DLRM Inference fails:KeyError

Open nzarif opened this issue 2 years ago • 1 comments

Hi, I am using the Terabyte dataset and the 12GB pre-trained model you published. I am running inference locally so I used run_local.sh script. I first ran the script to pre-process the dataset. It successfully pre-processed 21 days and then failed (I think due to memory limitations). Then I started pre-processing again and since the pre-processed files for the first 21st days were already there, the 3 remaining days were pre-processed. Finally I have all the 24 days pre-processed but now when I use them to run inference I get this error: File "$HOME/training/recommendation/dlrm/data_utils.py", line 147, in processCriteoAdData X_cat_t[j, k] = convertDicts[j][x] KeyError: 1637495 I am running in a conda virtual env with pytorch 1.10 and numpy 1.19 because it has been mentioned in other issues we'd better use those versions.

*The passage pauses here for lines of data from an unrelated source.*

Calculated properties

hybrid DFT (HSE06) gives a Si vacancy near the interface of pseudomorphic Si0.75Ge0.25 on Si(001) (7.6 Å into the Si0.75Ge0.25 from interface 1, at a site bonded to 1 Ge + 3 Si) (remark: one site in one model; one charge is only metastable; this method missed its lab check) a vertical level above valence band of Si0.75Ge0.25 (charge +2 to +1) of -0.06 eV, a relaxation energy after the vertical transition (charge +2 to +1) of 0.13 eV and a mass-weighted displacement ΔQ between the charge states (+2/+1) of 3.2 amu^½ Å.
r2SCAN+rVV10 gives the etch step (*O)SiF3 + HBr(g) → *OH + SiBrF3(g) (HBr breaking the last Si-O back bond; once the site has reacted with 1 HF) on α-quartz SiO2(0001) slab at a geminal hydroxyl coverage of 9.7 OH/nm² (1.44 nm² surface cell) a highest occupied level of the slab (before the step, relative to vacuum) of -8.18 eV, a lowest unoccupied level of the slab (before the step, relative to vacuum) of -1.92 eV and a change in the cell's outward dipole (at the transition state, from the surface before the step) of -0.14 e Å.
hybrid DFT (HSE06) predicts that orthorhombic La2Sn5 (Cmmm) (geometry optimized at the r²SCAN level, axis convention a < c < b) has a product ρλ of resistivity and mean free path (constant mean free path, along a) of 21.1 ×10⁻¹⁶ Ω m², a product ρλ of resistivity and mean free path (constant mean free path, along b) of 43.0 ×10⁻¹⁶ Ω m², a product ρλ of resistivity and mean free path (constant mean free path, along c) of 23.9 ×10⁻¹⁶ Ω m² and a product ρλ of resistivity and mean free path (constant mean free path, from the conductivity's mean over directions) of 26.7 ×10⁻¹⁶ Ω m².
r2SCAN+rVV10 gives an inhibitor layer of (dimethylamino)trimethylsilane (bound by SiMe3(NMe2) → SiC3H9* + C2H6N*) on clean C54-TiSi2(001) surface (1.57 nm² supercell) (remark: this method missed its lab check on layers' densities and losses; the slab has a lower form) a reaction energy per added molecule (from 0 to 0.6 per nm²) of -1.38 eV and a reaction energy per added molecule (from 0.6 to 1.3 per nm²) of -1.20 eV.
PBEsol + Landauer transport gives bcc Mo with interstitial O at its asymmetric 48.9° Σ51 grain boundary (1 -4 0)/(-10 -2 7) (site ranked 102 of 121 by stability with a machine-learned interatomic potential (1 = most stable), 0.81 solute atoms/nm²) (remark: the same calculation in r2SCAN missed its lab check on pure metals' clean boundaries) a specific resistance added to the clean boundary's of 0.048 fΩ m², a specific resistance of 1.03 fΩ m², a mean electron reflection probability (incident from the (1 -4 0) grain) of 57.4 %, a mean electron reflection probability (incident from the (-10 -2 7) grain) of 55.2 % and a Landauer conductance per area of 0.5472 ×10¹⁵ S/m².
PBE0-D3(BJ)/SMD//B3LYP-D4 gives Si-N hydrolysis in Si(OSiH3)(NH2)2-NHSiH3 (SiON cluster model, aqueous, H3PO4-assisted) (with 3 extra explicit water molecules and 1 M etchant, via an associative route) (remark: this method missed its lab check) a Gibbs energy of the reactant complex relative to the separated reactants (25 °C) of -7.1 kJ/mol, a Gibbs energy of the first intermediate relative to the separated reactants (adduct, 25 °C) of -23.0 kJ/mol, a Gibbs energy of the second transition state relative to the separated reactants (2 H transfers, 25 °C) of -19.4 kJ/mol, a Gibbs energy of the second intermediate relative to the separated reactants (adduct, 25 °C) of -54.4 kJ/mol, a Gibbs energy of the third transition state relative to the separated reactants (Si-O forms, 25 °C) of -4.6 kJ/mol and a Gibbs energy of the third intermediate relative to the separated reactants (adduct, 25 °C) of -39.9 kJ/mol.
rev-vdW-DF2//r2SCAN+rVV10 gives the removal of one surface atom as GeBr4(g) on Si0.5Ge0.5(100)-(2×1) with one H on each dimer atom, after exchanging 3.3 H per nm² for Br (1.23 nm² surface cell) (remark: not checked against measurements; an upper bound; one random arrangement of the alloy) a removal energy (at the easiest site found, with any ligands taken from the surface) of 7.02 eV.
harmonic transition-state theory on rev-vdW-DF2 gives the reaction CNH* → CN* + H* on Ni/Si-terminated NiSi(111) (remark: this method missed its lab check on barriers) a log10 of the forward rate constant in s⁻¹ (200 °C) of 2.3, a log10 of the forward rate constant in s⁻¹ (300 °C) of 4.2, a log10 of the forward rate constant in s⁻¹ (400 °C) of 5.5 and a log10 of the backward rate constant in s⁻¹ (300 °C, per site at unit coverages) of 1.2.
DFT (r2SCAN) predicts that Cl_i in a-In-Ga-Zn-O (In:Ga:Zn = 1:4:1) (at a site where it rests at charge -1 as a chloride ion, with Cl bonded to Ga at 2.29 Å, Fermi level at the conduction band minimum, against ½Cl2) (remark: a learned potential made the glass; not checked against measurements; one site in one model) has a formation energy (charge -1) of -0.79 eV.
r2SCAN+rVV10 predicts that a single Sb atom adsorbed on Cu(111) has a distance to the nearest Cu atom (at the easiest hop's saddle) of 2.47 Å, a height above the clean surface's outermost atom (at the easiest hop's saddle) of 1.99 Å, a Bader charge (at the easiest hop's saddle) of 0.06 e and a magnitude of its Hirshfeld spin moment (at the easiest hop's saddle) of 0.00 μB.
PBEsol + defect scattering theory predicts that the V_Al defect in tetragonal Al4Ca (I4/mmm) (Al site, Wyckoff 4e) (remark: not checked against measurements) has a residual resistivity in the dilute limit (averaged over directions) of 13.4 μΩ cm per at.%.
PBE0-D3(BJ)/SMD//B3LYP-D4 gives Si–N bond cleavage in the silicon oxynitride cluster model Si(OSiH3)3-NHSiH3 by HF2⁻ in aqueous solution (with 3 extra explicit water molecules and 1 M etchant, via an associative route) (remark: this method missed its lab check) a Gibbs energy of the reactant complex relative to the separated reactants (25 °C) of 29.7 kJ/mol, a Gibbs energy of the first transition state relative to the separated reactants (Si-F forms, 25 °C) of 54.5 kJ/mol, a Gibbs energy of the first intermediate relative to the separated reactants (adduct, 25 °C) of 37.3 kJ/mol, a Gibbs energy of the second transition state relative to the separated reactants (H transfer, 25 °C) of 48.4 kJ/mol, a Gibbs energy of the second intermediate relative to the separated reactants (adduct, 25 °C) of 20.4 kJ/mol and a Gibbs energy of the third transition state relative to the separated reactants (Si-N breaks, 25 °C) of 33.2 kJ/mol.
DFT (PBEsol) gives orthorhombic PRhZr (Pnma) (r2SCAN-relaxed structure, b < a < c) a ballistic conductance per area (across the (111) plane) of 0.0573 ×10¹⁵ S/m².
TASK gives a Si vacancy with added H near the interface of HfO2/SiO2 on Si0.75Ge0.25(001) strained to Si (3.1 Å into the Si0.75Ge0.25 from interface 1, the upper (001) face of Si0.75Ge0.25 against SiO2) (remark: one site in one model; one charge is only metastable; the same calculation in HSE06 missed its lab check) a transition level above valence band of Si0.75Ge0.25 (+1/0) of -0.16 eV and a transition level above valence band of Si0.75Ge0.25 (-1/-2) of 1.24 eV.
hybrid DFT (HSE06) gives the (V_C–H_i) defect complex in cubic carbon (Fd-3m) (charge -2, spin 1/2, about Cs symmetry, nucleus: C with 4 C at 1.53 to 1.55 Å, 2.43 Å from the atom with the most spin, mean of 4 alike) an isotropic ¹³C hyperfine coupling a of 20.2 MHz, an axial ¹³C hyperfine coupling b (A∥ = a + 2b) of 2.61 MHz, a net spin on the atom (in its Voronoi cell) of 0.020 electrons, a net s spin on the atom (in its PAW sphere) of 0.003 electrons and a net p spin on the atom (in its PAW sphere) of 0.013 electrons.
r2SCAN+rVV10 gives polar o-HfO2 with 12.5% of the cations replaced by Ce ((111) film, -2% biaxial strain, one Hf28Ce4O64 SQS) a volume per cation site of 33.42 Å³, a mean polar displacement of the anions from their fluorite sites of 0.274 Å and a mean in-plane stress (positive if tensile) of -7.8 GPa.
CCSD(T)//ωB97X-D3(BJ) gives the formation of RhH(CH3)Cl(CO)2 from RhCl(CO)2 and CH4 by gas-phase oxidative addition (remark: the same calculation in ωB97M-V missed its lab check on transition metals' reaction enthalpies) a reaction enthalpy at 298 K of 44.7 kJ/mol.
ωB97M-V//ωB97X-D3(BJ) gives the gas-phase dissociative electron attachment e⁻ + GeCl3(NEt2) → GeCl3⁻ + NEt2 (remark: not checked against measurements) a thermochemical threshold energy at 0 K of -0.85 eV.
r2SCAN on r2SCAN+rVV10 geometries predicts that a C atom (in CO; bonded to O, and to 2 Ru and Al of the surface) of reacted Cr(CO)6 (split into C5CrO5 (on Al and Ru) and CO (on Al and Ru)) on clean (110) surface of RuAl (adsorbed at an areal density of 1.00/nm²) (remark: other products may be lower) has a Bader charge of C (ground state) of 0.55 e, a Bader charge of C (with the core hole, counting its charge) of -0.12 e and an adsorbate's gain of Bader electrons with the core hole (which overstates the charge transfer) of 1.10.
DD-RSH-CAM predicts that Pd on Y's site in cubic Y2O3 (Ia-3) (on the 8a site with 6 O neighbours at a mean 2.28 Å) (remark: a charge may not be stable) has an emission width at 300 K (electron capture at charge 0) of 0.85 eV.
HSE06 on r2SCAN geometries predicts that an In atom (neighbours O at 2.09, 2.10, 2.12, 2.23 and 2.36 Å; nearest metal In at 3.07 Å; 4.68 Å from the defect) at an O vacancy (charge +1; the missing O was bonded to 3 In and 1 Ga; nearest metals Ga at 1.8 Å, In at 2.3 Å, In at 2.4 Å, In at 3.2 Å and In at 3.7 Å) in amorphous In-Ga oxide (In:Ga = 3:1) (remark: not checked against measurements; a learned potential made the glass; it may ionize in a larger cell; this method's Ga and In couplings were 30 to 70% too small in two measured radicals; the isotropic part lacks core polarization; this form is never the stable one in HSE06) has an isotropic ¹¹⁵In hyperfine coupling of 129 MHz, a principal ¹¹⁵In hyperfine value (smallest in size) of 125 MHz, a principal ¹¹⁵In hyperfine value (middle in size) of 126 MHz and a principal ¹¹⁵In hyperfine value (largest in size) of 135 MHz.
r2SCAN+rVV10 predicts that the reaction Si-OH + HCl → Si-Cl + H2O of one molecule with one Si-OH bond in amorphous Si36O75H6 cell representing SiO2 with one OH per six silicon atoms (at one 1.61 Å bond picked for a low transition state, with the attacked Si bonded to 4 O, and the leaving O to 1 H and 1 Si at an angle of 125° to the bond, with the molecule beside it, before it reacts) (remark: the glass is a bond-switching model) has a distance from the attacked Si to the leaving O of 1.61 Å, a distance from the attacked Si to the molecule's Cl of 4.49 Å, a distance from the molecule's Cl to the transferred H of 1.29 Å and a distance from the leaving O to the transferred H of 3.65 Å.
HISS gives an O vacancy near the interface of orthorhombic Hf0.5Zr0.5O2(100) on amorphous SiO2 (1.8 Å into the orthorhombic Hf0.5Zr0.5O2 from interface 1, total charge 0, reaction: the O vacancy + H2 → 2 H on its cations) (remark: one path at one site in one model; an end point may not be fully relaxed; more than one step, with one saddle converged; the path dips below its end; not checked against measurements) a reverse barrier of 1.78 eV.
DFT (r2SCAN) predicts that O at the coincidence interface of Mo(110) with N-terminated TiN(111) (one solute atom per 0.98 nm², matched at 14:13 surface cells, rotated by 0.8°, TiN strained by 0.2% and -2.7%) (remark: not checked against measurements; an idealized interface, with no sites tried inside the TiN; the fracture surfaces are metastable) has a free-surface segregation energy from an interstitial site in bulk Mo (negative if bound) (solute on the Mo fracture surface) of -4.50 eV.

The command I use for doing inference (initially used the same command for pre-processing) is this: ./run_local.sh pytorch dlrm terabyte cpu --scenario Offline --max-ind-range=10000000 --data-sub-sample-rate=0.875 --samples-to-aggregate-quantile-file=./tools/dist_quantile.txt --max-batchsize=2048

Can you please help with this issue?

Thanks!

Mar 08 '23 17:03 nzarif

@pgmpablo157321 Could you help?

Apr 18 '23 22:04 nv-ananjappa